Starting at the top of the entries below, print each line exactly until the line with "Simulation summary" has been printed too.

- Dataset entries -
- - - - -
According to HSE06, tetragonal TaPd2Al [P4/mmm, No. 123] ((001) in-plane biaxial strain of +2%) (remark: without LO-TO splitting) has a maximum zone-center phonon frequency (no LO-TO splitting) of 280 1/cm.

At the PBEsol level, tetragonal Pb2LaNbO6 [I4/m, No. 87] (remark: without LO-TO splitting) shows a maximum zone-center phonon frequency (no LO-TO splitting) of 759 1/cm.

At the PBEsol level, trigonal ordered Mo0.5W1.5Ta [P-3m1, No. 164] (remark: without LO-TO splitting) shows a maximum zone-center phonon frequency (no LO-TO splitting) of 237 1/cm.

According to PET-OMAD-S (machine-learned potential), zinc-blende SiGe [F-43m] (+1.2% uniaxial strain along [001]) (remark: without LO-TO splitting) has a maximum zone-center phonon frequency (no LO-TO splitting) of 402 1/cm. Measurements on Si0.5Ge0.5 (diamond-type random alloy, Fd-3m) find a highest zone-centre phonon of 490 cm⁻¹ (film, 300 K, Raman scattering).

Simulation summary

According to r2SCAN+rVV10, a Ge atom (bonded to 3 H, and to 2 Ni of the surface) of intact adsorbed GeH4 on bare NiSi(010), in the setting Pnma, whose b is the shortest axis (coverage 0.89 per nm²) (remark: the thin slab distorts; the surface is metastable, as it has a lower form; partly dissociated, with a bond stretched by over 18%; at best metastable, as a reacted form is lower) has a distance from Ge to its nearest bonded H neighbour of 1.53 Å, a length of the longest germanium–hydrogen bond of 1.80 Å, a shortest Ge–Ni_surf bond distance of 2.35 Å, a maximum Ge–Ni bond distance to the substrate of 2.41 Å and a perpendicular height above the outermost heavy atom of the adsorbate-free substrate of 2.2 Å.
According to r2SCAN+rVV10, a Ge atom (bonded to 2 H, and to O of the surface) of intact adsorbed GeH2 on hydroxylated (0001) surface of α-Al2O3 with a bridging OH density of 15.3 nm⁻² (adsorbate coverage of 0.73 per nm²) has a distance from Ge to its nearest bonded H neighbour of 1.59 Å, a length of the longest germanium–hydrogen bond of 1.60 Å, a Ge–O bond length to the surface of 2.06 Å and a perpendicular height above the outermost heavy atom of the adsorbate-free substrate of 2.1 Å.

Task: estimate the LDA result for InBSF₄ (space group F4̄3m).
Answer: energy of formation -2.07 eV per atom

Q: What does PBE give for Cd₃ZnSe₂Te₂ (space group Cm) (uniaxial [001] strain of -1%)?
A: The mean electron mass is 0.05 electron masses.

Task: estimate the optB88-vdW result for MoSSe (space group P3m1).
Answer: elastic constant C44 13.67 GPa and Poisson's ratio (Hill average) 0.244

Q: What does PBEsol give for NiCu2Al6 (space group P-3m1)?
A: The energy of formation is -0.28 eV per atom.

Q: What does LAK give for BaSrW2O8 (space group I-4) (+1.5% biaxial strain in the (001) plane)?
A: The energy relative to the unstrained cell is 2.240 meV/atom and the mean in-plane stress, positive in tension is 1.784 GPa.

Task: estimate the HSE03 result for Tl5Cl4I (space group P4/mmm).
Answer: computed band gap 2.73 eV

Q: What does PET-MAD-S 1.6 (machine-learned potential) give for NiAs-type TiAs (space group P6₃/mmc) (+1.6% biaxial (0001) strain at constant perpendicular cell length)?
A: The lowest optical phonon at the zone centre (negative if imaginary) is 181.8 cm⁻¹.

Task: estimate the r2SCAN result for TiSi₃O₈ (space group C2/m).
Answer: lowest optical phonon at the zone centre (negative if imaginary) 144.0 cm⁻¹, mean electronic relative permittivity 4.200 and long-wavelength refractive index (mean over directions) 2.049

Q: What does PBE give for Sc3InN4 (space group Pm-3m) (-2.4% biaxial strain in the (001) plane, other dimensions held)?
A: The lowest optical phonon at the zone centre (negative if imaginary) is 154.1 cm⁻¹.

Q: What does optB88-vdW give for B₄N₃P (space group Cm) (+1.5% biaxial (001) strain at constant perpendicular cell length)?
A: The hole mass (harmonic mean over directions) is 0.383 m_e.

Task: estimate the LDA result for Cd2ZnCl6 (space group C2/m) (-0.8% biaxial strain in the (010) plane).
Answer: energy relative to the unstrained cell 0.515 meV/atom and mean in-plane stress, positive in tension -0.486 GPa

Task: estimate the PBE+D3(BJ) result for a sheet of Sb.
Answer: mean in-plane Young's modulus of the sheet 38.80 N/m

Q: What does PBEsol give for K₂SbNbO₆ (space group Pmm2) (biaxial ε_∥ = -2%, (100) plane) (remark: doubtful)?
A: The hole mass (harmonic mean over directions) is 1.183 m_e.

Q: What does PET-OMat-S (machine-learned potential) give for Cu₂PtNi (space group Cmmm)?
A: The lowest optical phonon at the zone centre (negative if imaginary) is 83.23 cm⁻¹.

Task: estimate the PBEsol result for Mn2FeNi (space group P4/mmm) (+1.5% biaxial strain in the (100) plane) (remark: doubtful).
Answer: volume 10.4 Å³ per atom

Task: estimate the MACE-MPA-0 (machine-learned potential) result for Ba2AsVO6 (space group Amm2).
Answer: volume 17.5 Å³ per atom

Within PET-OMat-S (machine-learned potential), CoCu2Al4 in Cmmm is found to have a Voigt–Reuss–Hill shear modulus of 76.39 GPa, an E_VRH of 189.7 GPa, a ν_VRH of 0.241, a longitudinal wave velocity of the polycrystalline aggregate of 6.678 km/s, a transverse elastic wave velocity in the polycrystal of 3.898 km/s and an elastic Debye temperature θ_D of 535.7 K. Within PBEsol, CdGaAsSe in R3m, rhombohedral is found to have a Voigt–Reuss–Hill shear modulus of 26.85 GPa, an E_VRH of 69.92 GPa, an elastic constant C11 of 96.41 GPa, an elastic constant C12 of 37.40 GPa, an elastic constant C13 of 36.40 GPa and an elastic constant C33 of 118.6 GPa. Within PET-OMat-S+D3(BJ) (machine-learned potential), In2SSeTe in Pm, monoclinic is found to have a Voigt–Reuss–Hill shear modulus of 15.49 GPa, an E_VRH of 40.71 GPa, a ν_VRH of 0.314, a longitudinal wave velocity of the polycrystalline aggregate of 3.224 km/s, a transverse elastic wave velocity in the polycrystal of 1.678 km/s and an elastic Debye temperature θ_D of 183.5 K. LaYMn2CSi2 in Cm, monoclinic was studied in PET-OMat-S (machine-learned potential), where its Voigt–Reuss–Hill shear modulus equals 59.13 GPa, its E_VRH equals 147.7 GPa, its ν_VRH equals 0.249, its longitudinal wave velocity of the polycrystalline aggregate equals 5.582 km/s, its transverse elastic wave velocity in the polycrystal equals 3.228 km/s and its elastic Debye temperature θ_D equals 415.2 K. Within PET-OMat-S (machine-learned potential), In7P2As3Sb2 in R3m, rhombohedral is found to have a Voigt–Reuss–Hill shear modulus of 22.42 GPa, an E_VRH of 57.72 GPa, an elastic constant C11 of 78.51 GPa, an elastic constant C12 of 30.05 GPa, an elastic constant C13 of 25.54 GPa and an elastic constant C33 of 88.04 GPa. Within BEEF-vdW, HgCd5S4Te2 in P3m1 is found to have a Voigt–Reuss–Hill shear modulus of 13.18 GPa, an E_VRH of 35.73 GPa, an elastic constant C11 of 59.29 GPa, an elastic constant C12 of 34.23 GPa, an elastic constant C13 of 28.95 GPa and an elastic constant C33 of 67.94 GPa. TaCoRh6 intermetallic in P4/mmm, tetragonal was studied in SevenNet-l3i5 (machine-learned potential), where its Voigt–Reuss–Hill shear modulus equals 79.26 GPa, its E_VRH equals 214.2 GPa, its elastic constant C11 equals 379.2 GPa, its elastic constant C12 equals 132.4 GPa, its elastic constant C13 equals 205.2 GPa and its elastic constant C33 equals 318.3 GPa. Cd4MnSe4Te in I-4, tetragonal was studied in HSE06, where its Voigt–Reuss–Hill shear modulus equals 15.90 GPa, its E_VRH equals 42.94 GPa, its elastic constant C11 equals 65.38 GPa, its elastic constant C12 equals 36.87 GPa, its elastic constant C13 equals 41.58 GPa and its elastic constant C33 equals 60.30 GPa. PdNiAu6 intermetallic in I4/mmm, tetragonal was studied in EAM (force field), where its Voigt–Reuss–Hill shear modulus equals 33.76 GPa, its E_VRH equals 94.95 GPa, its elastic constant C11 equals 195.2 GPa, its elastic constant C12 equals 156.4 GPa, its elastic constant C13 equals 156.4 GPa and its elastic constant C33 equals 188.6 GPa. K5AgO2Se in P4/mmm (on the lattice of K5AgO2Po) was studied in r2SCAN, where its Voigt–Reuss–Hill shear modulus equals 10.59 GPa, its E_VRH equals 26.67 GPa, its elastic constant C11 equals 35.00 GPa, its elastic constant C12 equals 4.93 GPa and its elastic constant C13 equals 10.59 GPa. Within PET-OMAD-S (machine-learned potential), magnesium cadmium zinc telluride (Mg3Cd2ZnTe6) in P-4m2, tetragonal is found to have a Voigt–Reuss–Hill shear modulus of 12.92 GPa, an E_VRH of 34.85 GPa, an elastic constant C11 of 59.91 GPa, an elastic constant C12 of 21.98 GPa, an elastic constant C13 of 32.91 GPa and an elastic constant C33 of 50.04 GPa. Within PET-MAD-S 1.6 (machine-learned potential), ZrPd2Ga in P63/mmc is found to have a Voigt–Reuss–Hill shear modulus of 51.08 GPa, an E_VRH of 137.7 GPa, an elastic constant C11 of 230.6 GPa, an elastic constant C12 of 132.6 GPa, an elastic constant C13 of 93.50 GPa and an elastic constant C33 of 254.4 GPa. Within PET-OMAD-S (machine-learned potential), Ti5Ru3 intermetallic in P4/mmm, tetragonal is found to have a Voigt–Reuss–Hill shear modulus of 86.08 GPa, an E_VRH of 220.3 GPa, an elastic constant C11 of 334.0 GPa, an elastic constant C12 of 83.74 GPa, an elastic constant C13 of 98.15 GPa and an elastic constant C33 of 276.9 GPa. In3SiN in Cmcm, orthorhombic was studied in MACE-MPA-0 (machine-learned potential), where its Voigt–Reuss–Hill shear modulus equals 11.45 GPa, its E_VRH equals 32.22 GPa, its ν_VRH equals 0.407, its longitudinal wave velocity of the polycrystalline aggregate equals 3.312 km/s, its transverse elastic wave velocity in the polycrystal equals 1.308 km/s and its elastic Debye temperature θ_D equals 164.9 K. Within PET-OMat-S (machine-learned potential), IrRhPt4Al8 intermetallic in P2/m, monoclinic is found to have a Voigt–Reuss–Hill shear modulus of 85.63 GPa, an E_VRH of 218.6 GPa, a ν_VRH of 0.276, a longitudinal wave velocity of the polycrystalline aggregate of 5.286 km/s, a transverse elastic wave velocity in the polycrystal of 2.938 km/s and an elastic Debye temperature θ_D of 391.2 K. Within PBEsol, SrAsP2 in P-1, triclinic (on the lattice of BaAsP2) is found to have a Voigt–Reuss–Hill shear modulus of 19.11 GPa, an E_VRH of 47.64 GPa, a ν_VRH of 0.246, a longitudinal wave velocity of the polycrystalline aggregate of 3.889 km/s and a transverse elastic wave velocity in the polycrystal of 2.256 km/s. Within PET-OMat-S+D3(BJ) (machine-learned potential), HgGa2SSe3 in P1, triclinic is found to have a Voigt–Reuss–Hill shear modulus of 20.87 GPa, an E_VRH of 53.02 GPa, a ν_VRH of 0.270, a longitudinal wave velocity of the polycrystalline aggregate of 3.375 km/s, a transverse elastic wave velocity in the polycrystal of 1.894 km/s and an elastic Debye temperature θ_D of 215.1 K. AgCu2GaTe4 in I-42m was studied in SevenNet-0 (machine-learned potential), where its Voigt–Reuss–Hill shear modulus equals 7.11 GPa, its E_VRH equals 20.30 GPa, its elastic constant C11 equals 55.76 GPa, its elastic constant C12 equals 48.06 GPa, its elastic constant C13 equals 43.35 GPa and its elastic constant C33 equals 45.97 GPa. lead magnesium sulfide (Pb3MgS4) in P4/mmm, tetragonal was studied in PET-MAD-S 1.6 (machine-learned potential), where its Voigt–Reuss–Hill shear modulus equals 26.66 GPa, its E_VRH equals 69.21 GPa, its elastic constant C11 equals 93.40 GPa, its elastic constant C12 equals 56.11 GPa, its elastic constant C13 equals 22.58 GPa and its elastic constant C33 equals 124.1 GPa. Within PET-OMat-S (machine-learned potential), Cd4Pd6SnPb intermetallic in C2/m, monoclinic is found to have a Voigt–Reuss–Hill shear modulus of 22.39 GPa, an E_VRH of 62.53 GPa, a ν_VRH of 0.396, a longitudinal wave velocity of the polycrystalline aggregate of 3.486 km/s, a transverse elastic wave velocity in the polycrystal of 1.445 km/s and an elastic Debye temperature θ_D of 184.9 K. Within EAM (force field), TaTiW2 intermetallic in Pm-3m, cubic is found to have a Voigt–Reuss–Hill shear modulus of 99.99 GPa, an E_VRH of 260.1 GPa, an ω_max(Γ) of the simulation cell of 266.7 cm⁻¹, an E − E(Fm-3m ordering) of -25.01 meV/atom, a ν_VRH of 0.300 and a longitudinal wave velocity of the polycrystalline aggregate of 4.864 km/s. Within MACE-MPA-0 (machine-learned potential), cadmium metatantalate in P42/mnm, tetragonal is found to have a Voigt–Reuss–Hill shear modulus of 71.87 GPa, an E_VRH of 190.3 GPa, an elastic constant C11 of 236.9 GPa, an elastic constant C12 of 148.2 GPa, an elastic constant C13 of 130.8 GPa and an elastic constant C33 of 341.4 GPa. Ag2InGaS4 in I-42m was studied in MACE-MPA-0 (machine-learned potential), where its Voigt–Reuss–Hill shear modulus equals 18.26 GPa, its E_VRH equals 49.31 GPa, its elastic constant C11 equals 66.46 GPa, its elastic constant C12 equals 48.99 GPa, its elastic constant C13 equals 47.04 GPa and its elastic constant C33 equals 76.20 GPa. Zr3Ti2VNi2 intermetallic in C2, monoclinic was studied in PET-OMat-S (machine-learned potential), where its Voigt–Reuss–Hill shear modulus equals 34.20 GPa, its E_VRH equals 93.16 GPa, its ν_VRH equals 0.362, its longitudinal wave velocity of the polycrystalline aggregate equals 4.895 km/s, its transverse elastic wave velocity in the polycrystal equals 2.276 km/s and its elastic Debye temperature θ_D equals 297.3 K.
- - - - -
- COMPLETED TASK -
According to HSE06, tetragonal TaPd2Al [P4/mmm, No. 123] ((001) in-plane biaxial strain of +2%) (remark: without LO-TO splitting) has a maximum zone-center phonon frequency (no LO-TO splitting) of 280 1/cm.

At the PBEsol level, tetragonal Pb2LaNbO6 [I4/m, No. 87] (remark: without LO-TO splitting) shows a maximum zone-center phonon frequency (no LO-TO splitting) of 759 1/cm.

At the PBEsol level, trigonal ordered Mo0.5W1.5Ta [P-3m1, No. 164] (remark: without LO-TO splitting) shows a maximum zone-center phonon frequency (no LO-TO splitting) of 237 1/cm.

According to PET-OMAD-S (machine-learned potential), zinc-blende SiGe [F-43m] (+1.2% uniaxial strain along [001]) (remark: without LO-TO splitting) has a maximum zone-center phonon frequency (no LO-TO splitting) of 402 1/cm. Measurements on Si0.5Ge0.5 (diamond-type random alloy, Fd-3m) find a highest zone-centre phonon of 490 cm⁻¹ (film, 300 K, Raman scattering).

Simulation summary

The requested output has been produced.